WORK INSTRUCTIONS: Only one number is wanted here: how many lines of the data hold "atom".

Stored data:
------------

DFT results

- MgCdZnSe3 in P6_3mc, no. 186: r²SCAN calculated min. direct gap 1.635 eV
- BeHgMnTe3 in Imm2, no. 44: HSE06 (remark: not the ground state; without LO-TO splitting) highest optical phonon frequency at Γ 437 cm⁻¹
- W5Ru3 in P4/mmm, no. 123: TASK density of states within about 0.2 eV of the Fermi energy 1.172 states/eV per atom
- Ga6P3AsSb2 in P3m1, no. 156: PET-OMAD-S (machine-learned potential) enthalpy of formation -0.24 eV/atom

------------

ANSWER SECTION: 2